* **TASK GOAL**: In the forum reply about being born again, what does the writer say the emotions and drives that we once had were corrupted by?

== EXERCISE TEXT

Are you getting what I am trying to say?



I do get what you are trying to say. I believe that we have often not understood what really happened to us when we were born again. We were made new creatures. All things were made new. We are now in Him. The old man is dead and the new man is alive. Christ now lives in us and we draw our life from Him. As a result, we must realize that we do not have to have the same emotions and drives that we once had. These were corrupted by sin just as the rest of our life was. But we now have access to God in such a way that our entire way of thinking and feeling is changed. This is the mind of Christ (1 Cor. 2) It is not a pipe dream, it is a reality to be entered into.

I understand that it is a process. This is why we are to renew our minds. We are not to be condemned when we fall short. That has been taken care of through Christ. We are to repent (change our way of thinking about it), get up, and continue to leave the past behind as we press on toward Him.

Quote:
If I receive all the love I need from God, why do I ever need other people?



I am realizing that the needs, drives, and emotions that we all thought were so normal before we were born again are not normal for a believer. God loved us and desired us. God did not need us. If we are born again and now bear the image of the one who created us, our own drives and emotions should become conformed to His. I should never need other people. That is self-seeking. It puts the other person in a position of being a tool to satisfy a longing in me. I should desire fellowship with other people and have a yearning to love them sacrificially for their benefit. How freeing it is to enjoy fellowship with my brothers and sisters and have no cloud of expectation hanging over their heads.

====
== DATASET SECTION

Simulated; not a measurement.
{"formula": "TiCo4Ga3", "space_group": "I4/mmm", "property": "optical response and colour of a metal", "method": {"name": "r²SCAN", "program": "dft", "known_error": "In our tests on 21 metals, its reflectance near 633 nm missed the measured one by 4 percentage points in the median, but by 19 to 28 in copper, TiN and AuAl₂, and in an earlier test by 38 in VN."}, "notes": ["The spectrum is that of independent particles, without local fields or spin–orbit coupling. The free electrons' damping isn't calculated, but taken as 0.1 eV. The transitions between bands are smeared by 0.1 eV, and their lifetimes, which would smooth peaks and dips, are left out.", "A reflectance is a flat surface's at normal incidence, and the colour is that of its mirror reflection in daylight. They and ε are means over polarisations. The film is free-standing and has that mean ε, and the sunlight is AM1.5G. The sphere is far smaller than the wavelength, and a value for a range is a mean over photon energy.", "These are the figures of the magnetic order that is given, and can change much with that order. The plasma energy and colour can be far off if the moments are false.", "The lowest plasmon is taken as the first energy at which ε₁ rises through zero with an ε₂ under 2, or under 5 if that zero is sharp. The strongest peak of energy loss can lie far higher. Over 8 eV ε₁ often grazes zero, so the plasmon can be many eV wide, and another zero could have counted. Its energy hasn't been tested against measurement.", "The remaining notes are on the crystal's structure and ground state.", "r²SCAN puts the magnetic metals Cr, Fe and Co too low in energy beside many of their compounds, so one that has been made can seem unstable, most of all where that element is among its competing phases.", "r²SCAN can give a metal moments that are too large, or that the real one lacks, and can choose the wrong order."], "structure": {"cell": {"a": 4.118, "c": 11.312}, "sites": [["Ti", "2a", 0, 0, 0], ["Co", "8g", 0, 0.5, 0.1271], ["Ga", "2b", 0, 0, 0.5], ["Ga", "4e", 0, 0, 0.2494]], "relaxed_in": "r²SCAN", "starting_structure": "a calculated one from the Alexandria database"}, "values": {"unscreened_plasma_energy_of_free_electrons_eV": 3.82, "least_unscreened_plasma_energy_over_polarisations_eV": 0.94, "polarisation_of_plasmon_and_onset": "across c", "lowest_plasmon_eV": 17.83, "interband_onset_eV": null, "reflectance_percent": {"450 nm": 52, "550 nm": 50, "633 nm": 48, "650 nm": 47}, "permittivity_at_633_nm": {"ε1": 13, "ε2": 19}, "interband_ε2": {"0.5 eV": 16, "0.75 eV": 17, "1 eV": 17, "1.25 eV": 18, "1.5 eV": 19, "2 eV": 20, "3 eV": 18, "5 eV": 9.0}, "colour_CIELAB": {"L*": 76, "a*": 0, "b*": -2, "C*": 2}, "sunlight_absorbed_by_an_opaque_piece_percent": 49, "daylight_through_a_10_nm_film_percent": 21, "width_of_hyperbolic_range_eV": 0.42, "absorption_of_a_small_sphere_in_water_um2_per_um3": {"400 to 700 nm": 10, "700 to 1350 nm": 5.3}, "mean_interband_ε2_from_800_to_2500_nm": 17}, "ground_state": {"method": "r²SCAN", "program": "dft", "energy_above_hull_meV_per_atom": 5, "magnetic_order": "antiferromagnetic"}, "notes_on_the_results": {"notes": ["The free electrons' plasma energy is 3.82 eV (4.6 across c and 0.9 along c). The plasmon is given for light polarised across c, where the crystal conducts best. That polarisation's ε₁ first rises through zero at 1.03 eV, but with an ε₂ of 14 that is too damped to count as a plasmon. The lowest zero that is sharp, or has little loss, is the plasmon at 17.83 eV.", "Up to 8 eV, the mean ε₂ of the transitions between bands has local peaks of 21 at 2.7 eV and 11 at 6.4 eV. For light polarised across c, the ε₂ of the transitions between bands is already over 1 at 0.3 eV, the lowest energy that is looked at, so no onset is given. A clear window, in which it stays under 1 just above the plasmon, is looked for only where the plasmon lies under 5 eV.", "At 633 nm, depending on the polarisation, it reflects 46% across c and 51% along c, a contrast of 4 points by the unrounded values.", "The absorption of a small sphere of it in water has no strong, clear peak between 0.5 and 5 eV, but rises to 57 μm² per μm³ by 5 eV. The sphere's plasmon needs ε₁ near −3.5 and a small ε₂.", "From 0.3 eV, the lowest energy that is looked at, to 0.72 eV the crystal is hyperbolic: ε₁ is negative for one polarisation and positive for another, and in both larger in size than ε₂. The loss matters least at 0.48 eV, where ε is −72 + 35i across c and 36 + 16i along c. Its upper end is set by the negative ε₁, and just beyond it ε is −20 + 20i across c."]}, "run_times": {"this_property": ["r²SCAN single point with independent-particle optics (8 atoms, 864 k-points, 118 bands, k·p interpolation between the k-points, spin-polarised): 3.8 min on 4 vCPUs (AMD EPYC)."]}}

====

* **WRITTEN REPLY**: They were corrupted by sin.